The conclusion of many economists at the time was that the introduction of the single currency was far less based on economic logic than political logic. The idea of more stability, trade and employment was economically overemphasized for political and commercial reasons. But it is also important to understand that the EMU was the response to a changing economic reality due to capital mobility and the internationalization of economies, which started in the 1980s. A pure national macro-economic approach would be less attractive in such circumstances. In that context, it is especially interesting to look at the European social democrats who played such an important role in embracing the EMU in the 1990s. But why would social democrats want a single currency, as the EMU strategy is not about creating maximum employment and demand policy, but focuses on low inflation and supply policy? The answer has been reconstructed in the book Social Democrats and the Monetary Union (2001). It is suggested in this book that the social democrats did not belief anymore in Keynesian answers that were profoundly nationally oriented: ‘Owing to the rapidly increasing degree of capital mobility, the national models of Keynesian demand management became increasingly unworkable’.

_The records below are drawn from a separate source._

Relaxed structures: Ta4Co2N

In Ta4Co2N, one Co atom in 8 was replaced by Mn or Cu. All runs used one cell of 28 atoms, in which the atoms and the lattice relaxed.

Mn substituting for Co in Ta4Co2N (Fd-3m), 1 in 8, spin-polarized, relaxed in PBE:
{"group": "R3m", "cell": {"a": 8.21, "c": 20.053}, "sites": [["Co", "3a", 0, 0, 0.1655], ["Co", "9b", 0.1102, 0.2204, 0.4727], ["Co", "9b", 0.2196, 0.4393, 0.9445], ["Mn", "3a", 0, 0, 0.5893], ["N", "3a", 0, 0, 0.8754], ["N", "9b", 0.0001, 0.5001, 0.375], ["Ta", "3a", 0, 0, 0.3739], ["Ta", "9b", 0.0018, 0.5009, 0.874], ["Ta", "9b", 0.0854, 0.5427, 0.4786], ["Ta", "9b", 0.0857, 0.5429, 0.7285], ["Ta", "9b", 0.2075, 0.415, 0.6041], ["Ta", "9b", 0.2081, 0.4162, 0.3545]]}

Cu substituting for Co in Ta4Co2N (Fd-3m), 1 in 8, spin-polarized, relaxed in PBE:
{"group": "R3m", "cell": {"a": 8.203, "c": 20.128}, "sites": [["Co", "3a", 0, 0, 0.8337], ["Co", "9b", 0.1097, 0.2193, 0.7221], ["Co", "9b", 0.2205, 0.4409, 0.1941], ["Cu", "3a", 0, 0, 0.4165], ["N", "3a", 0, 0, 0.1254], ["N", "9b", 0.167, 0.334, 0.9583], ["Ta", "3a", 0, 0, 0.6235], ["Ta", "9b", 0.084, 0.542, 0.9787], ["Ta", "9b", 0.0859, 0.5429, 0.7286], ["Ta", "9b", 0.1685, 0.3369, 0.4589], ["Ta", "9b", 0.2092, 0.4183, 0.6049], ["Ta", "9b", 0.2093, 0.4186, 0.8547]]}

There was an ‘absence of agreement amongst European social democrats that EMU should be employed as a means to reconstruct the post-war welfare state Keynesianism at the European level’. The Labour Party under Tony Blair argued that Keynesian strategies belonged irretrievably to the past. Labour’s Third Way philosophy became influential among other social democrats. German, Finnish, Dutch and Spanish social democrats made no mention of Keynesianism in their strategies for economic management under the EMU. Rather than eliminating unemployment, expansionary demand management provoked exchange rate instability. Being under constant surveillance by international mobile investors, the policy-makers of the European Union chose to orient themselves towards the stability-oriented policies of the EMU, which were based on the low-inflation practices of the German Bundesbank.

Denmark and Sweden were among the only countries in which there was a fierce debate at the top of the social democratic party and reservations about the idea of joining the EMU. These discussions resulted in referendums that were won by the ‘no’ side. That the UK under Labour opted out of the EMU was not based on disagreement on the economic strategy, but on losing sovereignty and the Sterling, a symbol of national pride. The UK traditionally takes a critical stance against any EU policy that gives more power to Brussels. The Conservative Party during the 1980s and at the start of the 1990s just wanted a single market. The idea of the euro was, under Prime Minister John Major, received sceptically. He adopted a ‘wait and see’ policy. With the electoral win of Labour in 1997 under the leadership of Tony Blair, this changed into a ‘prepare and decide’ policy. The UK government was less euro-sceptical and started a process of five tests to see if introducing the euro would be in favour of the UK. For more information on the UK’s stance against the EMU, read Rebecca Adler-Nissen’s book (2014) Opting out of the European Union: Diplomacy, Sovereignty and European Integration.

Overall, it can be concluded that in all countries (and within countries) the different political parties had their own favourable ideals about the single currency, more political integration, more trade and economic prospects, low inflation and attractiveness to investors. And, it was a commonly held belief that the EMU was the way to deliver these things.